About this task » Take every line of the material below that includes the string "adsorbed" and copy it out.

Provided data »
When Bi1 Sb1 Te3 (R3m) is calculated with HSE06, the calculated band gap is 0.65 eV. When CaCuMn2O6 (C2/m) is calculated with r2SCAN+U, the ΔEf is -1.99 eV per atom. We ran r2SCAN+U on strontium iron uranium oxide (Sr2FeUO6) (P21/c) and found that its net magnetic moment μ is 0.00 Bohr magnetons per atom. We ran AMSET without the carriers' screening of phonons (r2SCAN's bands fitted to HSE06's, with spin-orbit coupling) on Mg2InPN4 (Pmn21) and found that its relative contribution of polar optical phonons to hole scattering in the pure crystal at 900 K is 84 %, its p-type power factor anisotropy at 900 K (AMSET, best-axis peak over worst-axis value at the same doping) is 5.9, its p-type PF_max (AMSET, best axis, 900 K) is 5.6 μW/(cm K²), its AMSET electrical conductivity at 900 K for a hole concentration of 10¹⁹ cm⁻³ is 2 S/cm and its hole mobility at p = 10¹⁹ cm⁻³ and 900 K (AMSET) is 1 cm²/Vs. When barium praseodymium indium telluride (Ba2PrInTe5) (Cmc21) is calculated with HSE06 (remark: without spin-orbit coupling), the assured Nv*K* for holes (HSE06) is 1.4, the assured HSE06 hole DOS effective mass is 0.92 mₑ, the Nv*K* (electrons, HSE06) is 1.2, the HSE06 conduction-band effective mass in the light-mass direction is 0.14 mₑ, the HSE06 electron effective mass along the heaviest direction is 0.89 mₑ and the smallest HSE06-calculated vertical energy difference between the electron band and the next band near the CB edge is 0.33 eV. When C3 O1 S4 Sc8 (R-3m) is calculated with r2SCAN, the lowest principal plasma energy is 3.47 eV, the ratio of the second-largest to the largest principal plasma energy is 1, the integrated solar absorptance A_sol of an optically flat surface is 63 %, the daylight transmittance at a film thickness of 10 nm is 48 %, the localized surface plasmon resonance quality factor −ε1/ε2 at 633 nm is 0.00 and the reflectivity R(λ = 633 nm) is 28 %. When B1 Fe5 Si2 (I4/mcm) is calculated with r2SCAN, from the optical spectrum, the plasma frequency ωp of the free electrons is 1.54 eV. When La7Ni16 intermetallic (I-42m) is calculated with r2SCAN, the atomic volume is 16.5 Å3/atom. In experiments on it, the volume is 17.06 Å³/atom (diffraction). When MoSi2-type Ti2Zn (I4/mmm) is calculated with rev-vdW-DF2, the net magnetic moment μ is 0.00 Bohr magnetons per atom. We ran r2SCAN+rVV10 on thallium tin phosphide (TlSnP) (P63mc) and found that its calculated band gap is 0.00 eV. When Ag2 Ge1 In2 S6 (Cc) is calculated with r2SCAN, the bulk modulus B0 is 37 GPa. We ran PBEsol on delafossite CuGaO2 (R-3m) (temperature: 300) and found that its c-axis lattice thermal conductivity at 300 K (BTE, PBEsol) is 38.59 W m⁻¹ K⁻¹. We ran r2SCAN+rVV10 on scandium indium sulfide (ScIn3S6) (I41/amd) and found that its mass per unit volume is 4.13 g/cm^3, its energy relative to competing phases is 26 meV per atom and its cohesion energy is 4.17 eV per atom. When Li2Cu3 intermetallic (I4/mmm) is calculated with Meep, on r2SCAN, the WGP ER (λ = 193 nm) is 1.0 dB and the wire grid polarizer transmission (193 nm) is 15 %. When yttrium molybdenum oxide (YMoO3) (Pnma) is calculated with HSE06, the calculated band gap is 2.67 eV. When SrMg3Ga intermetallic (P21/m) is calculated with r2SCAN, the net magnetic moment μ is 0.00 Bohr magnetons per atom.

First-principles data

[RPA@r2SCAN] ScSi2 (space group I41/amd): heat of formation = -0.30 eV/atom
[PET-OMat-S (machine-learned potential)] tetragonal SbZr₃ (space group I4̄): heat of formation = -0.49 eV/atom
[r2SCAN+D4] tetragonal FHg (space group I4/mmm) (remark: doubtful: it includes the strain energy of another functional's geometry): heat of formation = -1.36 eV/atom [experiment: formation enthalpy -485 kJ/mol for Hg2F2, or -1.26 eV/atom (298 K)]
[DFT-r2SCAN] Hf4Ag3Au5 (space group I4mm): heat of formation = -0.32 eV/atom
[DFT (LDA)] Si2GeO6 (space group C222) (remark: doubtful: it includes the strain energy of another functional's geometry): heat of formation = -2.60 eV/atom
[r2SCAN+D3(BJ)-ATM] monoclinic Ge₅SnV₃ (space group C2) (remark: doubtful: it includes the strain energy of another functional's geometry): heat of formation = -0.07 eV/atom
[PET-MAD-S 1.6 (machine-learned potential)] TaMoCN (space group P3m1), P3m1 order with 6% unlike pairs: heat of formation = -0.55 eV/atom
[PET-OMAD-S (machine-learned potential)] monoclinic HgIn₂Te₂ (space group P2₁/m): heat of formation = -0.19 eV/atom
[DFT-PBEsol] cubic CoMgMn₂ (space group F4̄3m) (remark: doubtful): heat of formation = 0.23 eV/atom
[mBEEF] Cs2SrSnGeS4 (space group Cm) (remark: doubtful: it includes the strain energy of another functional's geometry): heat of formation = -1.20 eV/atom
[SevenNet-0 (machine-learned potential)] tetragonal Al₃Ca₂MgNi₄ (space group P4̄m2): heat of formation = -0.37 eV/atom
[RPA@PBEsol] cubic CuV (space group Pm3̄m) (remark: doubtful: it includes the strain energy of another functional's geometry): heat of formation = 0.23 eV/atom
First-principles data

With HISS, we obtain for one F atom replacing one O atom in a-InGaZnO4 at a reduced density of 5.53 g/cm³ (oxygen site, original nearest neighbors: Zn 1.96 Å, In 2.05 Å, In 2.07 Å) (remark: a learned potential made the glass; not checked against measurements; one site in one model; the ion has left its site, so it's more like an interstitial near a neutral vacancy) a transition level ε(+/−) measured down from the CBM of 0.20 eV.
With DD-PBE0, we obtain for the N dopant at the O site of amorphous Ga-Zn-O with cation ratio Ga:Zn = 5:1 (in place of an O atom that had three Ga nearest neighbors at 1.82, 1.84 and 1.95 Å) (remark: a learned potential made the glass; not checked against measurements, and a related check on crystals missed; a single hole may be bound too weakly; one site in one model; may include the glass's own relaxation; includes a lasting rearrangement of the glass) a transition level ε(+/0) measured down from the CBM of 1.03 eV and a transition level ε(+/0) measured from the VBM of 3.62 eV.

Computed values

- InCrZrS3 [Cmcm, no. 63]: r²SCAN first-neighbor distance r(Cr–S) 2.39 Å, first-neighbor distance r(Zr–S) 2.57 Å, first-neighbor distance r(In–Cr) 3.01 Å
- HgSe2·2NH3 [P-1, no. 2]: r2SCAN+rVV10 first-neighbor distance r(N–H) 1.02 Å, Se–Se nearest-neighbor distance 2.38 Å, first-neighbor distance r(Hg–Se) 2.50 Å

Calculated properties

Task: estimate the DFT-r2SCAN result for In<sub>6</sub>SbAs<sub>5</sub> [Cm].
Answer: mean distance from the In site to its 4 nearest neighbours 2.733 Å

Task: estimate the r2SCAN+SOC result for Na<sub>3</sub>H<sub>2</sub>F [Immm].
Answer: electron effective mass 0.53 m_e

monoclinic Ta-W-Mo compound TaW2Mo8(001) (space group C2/m), 11.9 Å film by HSE06 => electron work function 4.0 eV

Within PBEsol, Y2InGaO6 [R3] (at 4 GPa) (remark: doubtful) is found to have a hole effective mass (harmonic mean over directions) of 2.770 m0. BiCo2LiO4 [P4/nmm] was studied in r2SCAN, where its max. atomic spin moment ms equals 2.570 Bohr magnetons. Within rev-vdW-DF2, ordered AlSe0.75S0.25 [P3m1] is found to have a formation enthalpy of -0.80 eV/atom. Within PBEsol, Mg2AsI [R3m] (uniaxially strained by +3% along [11-20]) is found to have a strain-induced change in total energy of 2.920 meV per atom and a uniaxial stress (+ tensile, − compressive) of 0.992 GPa. NbHfN2 [P-6m2] was studied in SevenNet-0 (machine-learned potential), where its lowest optical phonon frequency at Γ (imaginary shown as negative) equals 113.3 cm⁻¹. Al7CoTi4 [Imm2] (-1.5% biaxial strain parallel to (001)) was studied in PBE, where its first-shell Ti bond distance (max.) equals 3.021 Å and its strain along the (001) plane normal equals 1.028 %. Within PW91, hexagonal close-packed magnesium metal (+1% biaxial strain parallel to (0001)) is found to have an atomic volume of 23.3 A^3/atom. Experiment gives unstrained Mg (P63/mmc) a volume of 23.24 Å³/atom (diffraction). InGa2BN4 [Cm] was studied in PBEsol, where its unit-cell parameter a equals 11.46 Å, its cell parameter along the b axis equals 3.106 Å, its lattice constant c equals 5.415 Å, its D_calc equals 6.163 g cm⁻³, its mean nearest-neighbour distance equals 1.774 Å and its conventional-cell β equals 116.1 degrees.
DFT results

DD-RSH-CAM gives an In atom occupying a Zn lattice site (In_{Zn}) in cubic zinc selenide a d_min(In–Se), q = -1 of 2.72 Å and a magnitude of the In displacement from its lattice site for defect charge -1 of 1.37 Å.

DFT results

When Ga5AlSb3P3 [Cm] is calculated with PET-MAD-S 1.6 (machine-learned potential), the bulk modulus is 62 GPa.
With DFT-PBE, we obtain for SnSiGe in Cm a cell volume per atom of 26.3 Å³ per atom.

Calculated properties

Crystal & Space group & Case & Theory & Remark & Result & lab value \\
\hline
Si & Ia-3 & at 4 GPa & DFT-PBEsol & - & volume 17 Å³/atom & Si (Ia-3) at ambient pressure: volume = 18.26 Å³/atom (diffraction) \\
Hg$_4$Zn$_2$Se$_5$Te & P3m1, no. 156 & (10$\bar{1}$0) biaxial strain, ε = +1% & DFT-r2SCAN & - & volume 28 Å³/atom & - \\
SnPb$_3$S$_3$Se & R3m, no. 160 & - & DFT-r2SCAN & without LO-TO splitting & highest-frequency Γ mode without LO–TO splitting 232 cm⁻¹ & - \\
Al$_2$B$_4$As$_3$Sb$_3$ & P3m1, no. 156 & - & DFT-PBEsol & - & calculated direct gap E$_g$,dir 0.379 eV & - \\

Formula, Space group, System, Theory, Remark, Result
Y12Ni6Bi, Im-3, (100) surface, RPBE, "on (100), with the saddle 1.72 eV below the gas", RPBE activation energy for N2 dissociation from the gas phase 0.00 eV
(010) orthorhombic Ru2Ir2PtB5 surface, No. 44, -, RPBE, "on the PtB side of (010), next to B, Ir and Pt", RPBE activation energy for N2 dissociation from the gas phase 2.63 eV; transition-state energy E_TS for dissociative adsorption of N2 with the RPBE functional 2.631 eV; DFT-RPBE energy of side-by-side N2 dissociation products 2.01 eV
(0001) rhombohedral MgTi3Co4 surface, No. 166, -, RPBE, "on the Co side of (0001), with the saddle 0.36 eV below the gas", RPBE activation energy for N2 dissociation from the gas phase 0.00 eV
SrCu, P63/mmc, (0001) surface, RPBE, "on (0001), next to Cu and Sr", RPBE activation energy for N2 dissociation from the gas phase 1.81 eV; DFT-RPBE energy of side-by-side N2 dissociation products 0.77 eV; transition-state energy E_TS for dissociative adsorption of N2 with the RPBE functional 1.806 eV
(010) orthorhombic LaRhH surface, No. 63, -, RPBE, "on (010), next to La and Rh", RPBE activation energy for N2 dissociation from the gas phase 1.42 eV; DFT-RPBE energy of side-by-side N2 dissociation products -0.68 eV; transition-state energy E_TS for dissociative adsorption of N2 with the RPBE functional 1.42 eV
(10-11) trigonal HfZrN surface, No. 156, -, RPBE, on the ZrN side of (10−11), RPBE activation energy for N2 dissociation from the gas phase 0.00 eV
(11-2) monoclinic Hf4CuSi4 surface, No. 12, -, RPBE, "on (11−2), next to Hf and Si", RPBE activation energy for N2 dissociation from the gas phase 0.67 eV; DFT-RPBE energy of side-by-side N2 dissociation products -2.06 eV
(130) orthorhombic Zr3InN surface, No. 63, -, RPBE, "on (130), with the saddle 0.48 eV below the gas", RPBE activation energy for N2 dissociation from the gas phase 0.00 eV
(110) B2 RuGa surface, No. 221, -, RPBE, "on (110), next to Ru", RPBE activation energy for N2 dissociation from the gas phase 2.64 eV; dissociation barrier of adsorbed N2 (RPBE) 3.19 eV; transition-state energy E_TS for dissociative adsorption of N2 with the RPBE functional 2.638 eV; DFT-RPBE energy of side-by-side N2 dissociation products 1.92 eV
Th4AlGe, I422, (110) surface, RPBE, on the second side of (110), RPBE activation energy for N2 dissociation from the gas phase 0.00 eV
(001) tetragonal Os5ZnSi4 surface, No. 123, -, RPBE, "on the Os side of (001), next to Os", RPBE activation energy for N2 dissociation from the gas phase 0.42 eV; dissociation barrier of adsorbed N2 (RPBE) 1.28 eV; transition-state energy E_TS for dissociative adsorption of N2 with the RPBE functional 0.418 eV; DFT-RPBE energy of side-by-side N2 dissociation products -0.40 eV
(100) cubic antiperovskite Ca3PbN surface, -, -, RPBE, "on the Ca2N side of (100), next to Ca and N", RPBE activation energy for N2 dissociation from the gas phase 1.96 eV; transition-state energy E_TS for dissociative adsorption of N2 with the RPBE functional 1.959 eV
(112) tetragonal TmCuGa3 surface, No. 107, -, RPBE, "on the Ga side of (112), next to Ga and Tm", RPBE activation energy for N2 dissociation from the gas phase 2.14 eV
Mo3Mn3B4, Amm2, (122) surface, RPBE, "on the MoB side of (122), next to Mn and Mo", RPBE activation energy for N2 dissociation from the gas phase 0.69 eV
(010) orthorhombic Y7In3N2 surface, No. 65, -, RPBE, "on (010), next to Y", RPBE activation energy for N2 dissociation from the gas phase 0.89 eV; DFT-RPBE energy of side-by-side N2 dissociation products -2.04 eV
(110) tetragonal manganese distannide surface, No. 140, -, RPBE, "on the first side of (110), next to Mn and Sn", RPBE activation energy for N2 dissociation from the gas phase 2.50 eV; DFT-RPBE energy of side-by-side N2 dissociation products -0.06 eV; transition-state energy E_TS for dissociative adsorption of N2 with the RPBE functional 2.501 eV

When the reaction Ru(Me-amd)2(CO)2(g) + 1/8 chd(g) → Ru(s) + 2 CH3NC(CH3)NCH2(g) + 2 CO(g) + 3/4 CH4(g) (Me-amd: N,N'-dimethylacetamidinate, chd: 1,3-cyclohexadiene) is calculated with ωB97M-V with measured sublimation enthalpies (remark: this method missed its lab check), the reaction enthalpy at 298 K is 2.35 eV.
When the reaction Ir(acac)(CO)2(g) + 12 O3(g) → Ir(s) + 7 CO2(g) + 3/2 H2(g) + 12 O2(g) + 2 H2O(g) (acac: acetylacetonate) is calculated with CCSD(T) with measured sublimation enthalpies, the reaction enthalpy at 298 K is -44.39 eV.
When the reaction MoBr4(g) + 2 CH3CH(CH3)OH(g) → Mo(s) + 2 CH3C(CH3)O(g) + 4 HBr(g) is calculated with ωB97M(2) with measured sublimation enthalpies (remark: the same calculation in ωB97M-V missed its lab check), the reaction enthalpy at 298 K is 1.37 eV.
We ran ωB97M-V with measured sublimation enthalpies on the reaction Rh(C2H4)2(acac)(g) + 47/2 H2O2(g) → Rh(s) + 9 CO2(g) + 31 H2O(g) (acac: acetylacetonate) (remark: this method missed its lab check) and found that its reaction enthalpy at 298 K is -77.86 eV.
When the reaction Ru(EtCp)2(g) + AlH3(N(CH3)3)(g) → RuAl(s) + 2 cyclo[C(CHCH3)CHCHCHCH](g) + N(CH3)3(g) + 5/2 H2(g) is calculated with CCSD(T) with measured sublimation enthalpies and rev-vdW-DF2's formation energy of the solid, the reaction enthalpy at 298 K is 1.64 eV.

DFT results

At the PBEsol level, Si: silicon with 1 As and 1 B added, and 1 Si removed, in charge state −1, structure 01d30c shows an energy relative to the starting structure of -0.52 eV.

Computed values

compound; space group; theory; valence band effective density of states N_v at room temperature [cm^-3]; energy separation to the next valence band of the same spin [eV]; energy separation between the spin-up and spin-down valence-band maxima [eV]
K2EuTa5O15; Pbam; DFT-r2SCAN; 2.5e+20; 0.00; 0.10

Response to this task »
(110) B2 RuGa surface, No. 221, -, RPBE, "on (110), next to Ru", RPBE activation energy for N2 dissociation from the gas phase 2.64 eV; dissociation barrier of adsorbed N2 (RPBE) 3.19 eV; transition-state energy E_TS for dissociative adsorption of N2 with the RPBE functional 2.638 eV; DFT-RPBE energy of side-by-side N2 dissociation products 1.92 eV
(001) tetragonal Os5ZnSi4 surface, No. 123, -, RPBE, "on the Os side of (001), next to Os", RPBE activation energy for N2 dissociation from the gas phase 0.42 eV; dissociation barrier of adsorbed N2 (RPBE) 1.28 eV; transition-state energy E_TS for dissociative adsorption of N2 with the RPBE functional 0.418 eV; DFT-RPBE energy of side-by-side N2 dissociation products -0.40 eV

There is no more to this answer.